BEGIN Quoted passage

A fluoride phosphor E5 of Example 5 was produced in the same as or similar manner as in Example 3 except that an aqueous sodium pyrophosphate solution (concentration 31.8 mmol/L) obtained by dissolving 4.10 g (9.19 mmol) of sodium pyrophosphate decahydrate in 288.7 g of pure water was used for the provision of the reaction mother liquor and an aqueous zinc sulfate solution (concentration 70.9 mmol/L) obtained by dissolving 3.96 g (13.77 mmol) of zinc sulfate heptahydrate in 194.2 g of pure water was used for the dropwise addition.
A fluoride phosphor E6 of Example 6 was produced in the same as or similar manner as in Example 3 except that an aqueous sodium pyrophosphate solution (concentration 31.9 mmol/L) obtained by dissolving 2.20 g (4.93 mmol) of sodium pyrophosphate decahydrate in 154.6 g of pure water was used for the provision of the reaction mother liquor and an aqueous zinc sulfate solution (concentration 70.9 mmol/L) obtained by dissolving 2.12 g (7.37 mmol) of zinc sulfate heptahydrate in 104.0 g of pure water was used for the dropwise addition.
70 g of the fluoride phosphor E6 of Example 6 was weighed and placed into a solution obtained by mixing 130 ml of ethanol, 28.7 ml of ammonia water containing 16.2 mass % ammonia, and 7.0 g of 35 mass % hydrogen peroxide water. The mixture was stirred at a rotation speed of 300 rpm using a stirring blade, and the stirring was stopped after 2 hours. The obtained precipitate was subjected to solid-liquid separation, and then washed with ethanol and dried at 105° C. for 10 hours, whereby a fluoride phosphor E7 of Example 7 was produced.
The fluoride phosphor E7 of Example 7 was weighed in 60 g, and placed into a solution obtained by mixing 180 ml of ethanol and 24.6 ml of ammonia water containing 16.2 mass % of ammonia. The solution was stirred at a rotation speed of 300 rpm using a stirring blade while the solution temperature was maintained at room temperature to thereby obtain a reaction mother liquor. Tetraethoxysilane (TEOS: Si(OC2H5)4) was weighed in 6.1 g, and was then added dropwise over a period of about 2 hours to the reaction mother liquor under stirring. Subsequently, stirring was continued for 1 hour, and 5 g of 35 mass % hydrogen peroxide (H2O2) were further added, after which the stirring was stopped. The obtained precipitate was subjected to solid-liquid separation, and then washed with ethanol and dried at 105° C. for 10 hours, whereby a fluoride phosphor E8 covered with silicon dioxide (SiO2) was provided as Example 8. The amount of tetraethoxysilane added dropwise was approximately 3 mass % in terms of the silicon dioxide with respect to the fluoride particles.

END Quoted passage

In the text on making fluoride phosphors, how much tetraethoxysilane was added dropwise to produce phosphor E8?

BEGIN Data excerpt

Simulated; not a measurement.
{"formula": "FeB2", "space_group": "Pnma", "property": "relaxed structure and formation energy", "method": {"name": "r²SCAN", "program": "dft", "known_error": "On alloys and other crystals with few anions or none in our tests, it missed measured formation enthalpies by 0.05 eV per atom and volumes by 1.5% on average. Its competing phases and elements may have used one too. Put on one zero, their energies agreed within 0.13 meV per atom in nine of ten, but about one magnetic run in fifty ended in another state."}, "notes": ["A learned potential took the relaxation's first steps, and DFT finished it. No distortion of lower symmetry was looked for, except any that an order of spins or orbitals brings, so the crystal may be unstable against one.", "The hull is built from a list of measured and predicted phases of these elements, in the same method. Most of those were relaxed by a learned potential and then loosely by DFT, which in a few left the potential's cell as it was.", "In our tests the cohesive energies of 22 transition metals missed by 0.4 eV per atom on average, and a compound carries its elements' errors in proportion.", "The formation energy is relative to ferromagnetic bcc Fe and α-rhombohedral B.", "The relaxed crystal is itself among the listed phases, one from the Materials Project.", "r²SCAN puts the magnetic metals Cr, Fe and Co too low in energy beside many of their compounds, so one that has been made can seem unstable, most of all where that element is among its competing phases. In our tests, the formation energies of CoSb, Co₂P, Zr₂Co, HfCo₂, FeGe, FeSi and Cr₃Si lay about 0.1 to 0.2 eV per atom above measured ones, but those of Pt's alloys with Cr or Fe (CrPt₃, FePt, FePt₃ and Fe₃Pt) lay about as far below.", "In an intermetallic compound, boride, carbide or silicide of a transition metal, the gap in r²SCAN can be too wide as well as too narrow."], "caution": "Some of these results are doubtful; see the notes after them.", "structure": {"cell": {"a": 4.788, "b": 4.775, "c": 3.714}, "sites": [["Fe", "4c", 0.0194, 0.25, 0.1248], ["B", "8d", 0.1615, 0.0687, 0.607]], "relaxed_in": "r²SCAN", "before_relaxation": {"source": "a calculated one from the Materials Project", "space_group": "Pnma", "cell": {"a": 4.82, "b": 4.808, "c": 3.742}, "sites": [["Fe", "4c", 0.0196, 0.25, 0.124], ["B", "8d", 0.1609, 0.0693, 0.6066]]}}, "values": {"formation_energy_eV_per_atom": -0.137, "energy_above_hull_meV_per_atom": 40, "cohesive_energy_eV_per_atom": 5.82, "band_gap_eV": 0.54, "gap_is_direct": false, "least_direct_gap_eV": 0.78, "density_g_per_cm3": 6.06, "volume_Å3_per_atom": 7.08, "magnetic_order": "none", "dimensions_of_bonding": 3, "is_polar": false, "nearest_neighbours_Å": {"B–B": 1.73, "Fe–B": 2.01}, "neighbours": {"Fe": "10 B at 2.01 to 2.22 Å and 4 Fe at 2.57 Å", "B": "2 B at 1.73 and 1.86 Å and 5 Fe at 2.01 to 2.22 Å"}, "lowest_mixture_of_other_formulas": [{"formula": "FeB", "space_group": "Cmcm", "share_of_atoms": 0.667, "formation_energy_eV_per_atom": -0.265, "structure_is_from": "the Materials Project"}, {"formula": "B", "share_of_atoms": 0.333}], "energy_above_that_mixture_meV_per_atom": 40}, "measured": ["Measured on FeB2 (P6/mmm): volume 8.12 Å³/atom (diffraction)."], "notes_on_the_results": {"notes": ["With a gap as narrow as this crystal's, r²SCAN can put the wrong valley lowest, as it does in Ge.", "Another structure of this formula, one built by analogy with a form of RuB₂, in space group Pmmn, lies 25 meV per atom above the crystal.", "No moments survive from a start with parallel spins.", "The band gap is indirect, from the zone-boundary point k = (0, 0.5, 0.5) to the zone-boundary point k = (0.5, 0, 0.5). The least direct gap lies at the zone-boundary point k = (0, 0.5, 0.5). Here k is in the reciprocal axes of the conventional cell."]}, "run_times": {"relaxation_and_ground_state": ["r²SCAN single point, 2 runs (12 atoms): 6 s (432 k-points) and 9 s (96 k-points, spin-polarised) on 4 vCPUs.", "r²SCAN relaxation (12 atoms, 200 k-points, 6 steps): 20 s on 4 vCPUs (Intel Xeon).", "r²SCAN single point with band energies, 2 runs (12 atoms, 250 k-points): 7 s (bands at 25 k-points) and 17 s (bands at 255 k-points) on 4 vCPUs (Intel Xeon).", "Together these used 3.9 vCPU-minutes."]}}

END Data excerpt

*Answer for this exercise*:
6.1 g, about 3 mass % as silicon dioxide relative to the fluoride particles.